Good Day to Walk Off Your Job and Join a Demonstration

Expect a four-mile progression of mostly immigrant workers and the blue-collar citizens who love them. It's nothing new for immigrants (legal and illegal) to be the ones fighting for labor rights in this country. Indeed, they were a huge part of what we'll call the labor movement heyday now about a century ago.
photo courtesy of pdgibson
According to the Times:
May Day marches are planned in several U.S. cities, including Los Angeles and Chicago. Activists with El Comité Pro Reforma Migratoria y Justicia Social (Committee for Immigration Reform and Social Justice), key organizers of the Seattle demonstration, expect about 3,000 participants in the march, scheduled to start at 4 p.m. at Judkins Park in the Central Area, run through the International District onto Fourth Avenue and end at Seattle Center.

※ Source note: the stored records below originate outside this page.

Q: What does PBEsol give for the neutral lithium vacancy in tetragonal Al2CuLiSe4 (space group I-42m) (32-atom supercell, elemental reference states)?
A: The energy of formation is 2.38 eV.

Task: estimate the vdW-DF2 result for a neutral Cl interstitial in La2PbCl2 (space group P-3m1) (30-atom cell, from the pure elements) (remark: doubtful: it includes the strain energy of another functional's geometry).
Answer: energy of formation -2.03 eV

Q: What does HSE06 give for a neutral strontium self-interstitial in monoclinic Pd7Si2Sr3 (space group C2/m) (36-atom supercell, elemental reference states) (remark: doubtful: it includes the strain energy of another functional's geometry)?
A: The energy of formation is 4.80 eV.

Task: estimate the HSE06+D3(BJ) result for a neutral selenium self-interstitial in hexagonal SSeSn (space group P63mc) (24-atom supercell, elemental reference states) (remark: doubtful: it includes the strain energy of another functional's geometry).
Answer: energy of formation 2.06 eV

Q: What does PBEsol give for the neutral magnesium vacancy in tetragonal ordered Mg0.5Zn0.5La2 (space group P4/mmm) (24-atom supercell, elemental reference states)?
A: The energy of formation is 1.17 eV.

Task: estimate the AM05 result for a neutral antimony-on-aluminum antisite in orthorhombic AlHf2Pt2Sb (space group Fdd2) (24-atom supercell, elemental reference states) (remark: doubtful: it includes the strain energy of another functional's geometry).
Answer: energy of formation 1.61 eV

Task: estimate the r²SCAN+rVV10 result for a neutral silver self-interstitial in rhombohedral Ag12AuSn6 (space group R-3) (38-atom supercell, elemental reference states) (remark: doubtful: it includes the strain energy of another functional's geometry).
Answer: energy of formation -0.32 eV

Task: estimate the r²SCAN+rVV10 result for the neutral hydrogen interstitial in tetragonal Ba2BiFeO6 (space group I4/mmm) (30-atom supercell, elemental reference states) (remark: not the ground state; doubtful: it includes the strain energy of another functional's geometry).
Answer: energy of formation -0.60 eV

Q: What does HSE06 give for the neutral aluminum vacancy in tetragonal AlAs4Ga2In (space group I-42m) (32-atom supercell, elemental reference states) (remark: doubtful: it includes the strain energy of another functional's geometry)?
A: The energy of formation is 4.58 eV.

Task: estimate the r²SCAN result for the neutral indium vacancy (site 3 of 5) in orthorhombic ordered InP0.5As0.5 (space group Pmm2) (32-atom supercell, elemental reference states) (remark: doubtful).
Answer: energy of formation 3.95 eV

Q: What does PET-OMAD-S (machine-learned potential) give for the neutral palladium vacancy in rhombohedral Pd3PtSr2 (space group R-3m) (24-atom supercell, elemental reference states)?
A: The energy of formation is 1.77 eV.

Task: estimate the HSE06 result for a neutral Cu vacancy in Sr2NiCuAs2 (space group P-6m2) (24-atom cell, from the pure elements) (remark: doubtful: it includes the strain energy of another functional's geometry).
Answer: energy of formation 1.16 eV

Q: What does PBEsol give for the neutral aluminum vacancy (site 1 of 5) in orthorhombic Al5As3GaP3 (space group Pmm2) (24-atom supercell, elemental reference states)?
A: The energy of formation is 3.91 eV.

Q: What does LDA give for a neutral O interstitial in CuI3 (space group P-1) (32-atom cell, Cu-rich) (remark: doubtful: it includes the strain energy of another functional's geometry)?
A: The energy of formation is 0.05 eV.

Task: estimate the PET-OMat-S+D3(BJ) (machine-learned potential) result for the neutral phosphorus vacancy in a sheet of CaPS3 (40-atom supercell, elemental reference states).
Answer: energy of formation 3.17 eV

Q: What does r²SCAN give for the neutral hafnium vacancy in monoclinic C2Hf2N5Ti5 (space group C2/m) (42-atom supercell, elemental reference states)?
A: The energy of formation is 4.28 eV.

Task: estimate the HSE06 result for a neutral Pd vacancy (site 3 of 3) in Pd5Au2Cu (space group Pbam) (32-atom cell, from the pure elements) (remark: doubtful: it includes the strain energy of another functional's geometry).
Answer: energy of formation 1.28 eV

Task: estimate the PBEsol result for a neutral La vacancy in LaRuPd2Al4 (space group R-3m) (32-atom cell, from the pure elements).
Answer: energy of formation 3.46 eV

Task: estimate the PBEsol result for a neutral tellurium-on-arsenic antisite (site 2 of 2) in triclinic As3BiLa6Te2 (space group P-1) (36-atom supercell, elemental reference states).
Answer: energy of formation -0.01 eV

Task: estimate the r²SCAN+SOC result for a neutral aluminum self-interstitial in tetragonal AlIn2Mg9 (space group P4/mmm) (48-atom supercell, elemental reference states) (remark: doubtful: it includes the strain energy of another functional's geometry).
Answer: energy of formation 1.53 eV

Q: What does r²SCAN give for the neutral arsenic vacancy (site 1 of 2) in monoclinic As2In5N2P (space group Cm) (30-atom supercell, elemental reference states)?
A: The energy of formation is 1.16 eV.

Q: What does r²SCAN give for the neutral gold vacancy (7-fold site) in orthorhombic Au2BaCa2 (space group Cmc21) (30-atom supercell, elemental reference states)?
A: The energy of formation is 1.68 eV.

Task: estimate the mBEEF result for a neutral silicon-on-molybdenum antisite in tetragonal Ge2MoSi2W (space group P4/mmm) (24-atom supercell, elemental reference states) (remark: doubtful: it includes the strain energy of another functional's geometry).
Answer: energy of formation 4.94 eV

Task: estimate the PBEsol result for a neutral Y interstitial in YPt3P (space group Pm) (30-atom cell, from the pure elements).
Answer: energy of formation 1.18 eV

Meanwhile, the Minutemen who patrol the borders will be demonstrating...um, against workers rights?...in Yakima and Seattle. A Minutemen representative told the Times, "...Immigration is not a phenomenon of just Southern California or New York. Now it's all over, and with it all the cultural changes that immigrants bring." Maybe someone should clue her into the centuries-old history of immigrants in America, how it was founded by and for immigrants, how the only reason she's here is because of immigrants, how they've always been everywhere in this country, and will continue to emigrate here as long as we have jobs for them, some semblance of respect for human rights, and that good ol' American dream.
(To be fair, the Minutemen probably demonstrating against illegal immigrants, while the immigrants and others will be demonstrating for the right to work safely and fairly.)